Allocation Your Assets the "Right Way"
Reducing taxes on your investment activities is critical to achieving your long term financial objectives. Allocating your assets to the correct type of account (taxable vs tax sheltered) can help pare your tax bill.
Put as Much of Your Equity Allocation in Your Taxable Accounts as Possible:
As profits on stocks, both dividends and capital gains, are taxed at nearly half the rates of other types of income like bond interest, having as much of your stock allocation in your taxable accounts helps lower your tax bill. Further reduce taxes by using stock losses to offset gains and gifting appreciated stocks when donating to charities. Upon death, there’s a step up in cost basis to pass on the investments tax free.
Roth IRAs & 529 College Savings Accounts
If your investment plan calls for an equity allocation that exceeds the value of your taxable accounts, your next best option to hold your equities are your Roth IRAs and 529s. Since withdrawals from those accounts are generally tax free, equities, as potentially the fastest growing asset class, can maximize the advantage of those tax free withdrawals. As between the two, tilt Roths more to stocks than 529s as Roths’ time horizons are typically longer.

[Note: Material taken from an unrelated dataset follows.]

* tetragonal Nb5Te2 [I4/mmm]: r2SCAN+D3(BJ) volume per atom 20.8 Å3/atom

* HgP2 in P43212, (001) surface, 19.6 Å film: HISS (remark: doubtful: it includes the strain energy of another functional's geometry) surface energy 0.41 J m⁻²
* trigonal OSn2Ti6(0001) surface in P-3m1, No. 164, 18.9 Å thick film: PBEsol surface energy 1.98 J m⁻²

Contrary to Popular Opinion, Your Bond Allocation Should be in Your 401Ks and Traditional IRAs
While investments in tax sheltered accounts like 401Ks and traditional IRAs grow tax free withdrawals are taxed as ordinary income. This is true even if the profits came form stocks. Your fixed income allocation is best held in these accounts. This allows you to hold stocks in taxable accounts/Roths/529s where you get a tax advantage.
Why are IRA BDAs the Last Resort to Allocate Toward Stocks?
An IRA Beneficiary Distribution Account is a traditional IRA that has been inherited. Regardless of your age, the recipient is required to take an annual withdrawal from the account. These are even better suited to fixed income than 401Ks and traditional IRAs. The time horizon of these accounts is shorter due to the need to make immediate annual withdrawals.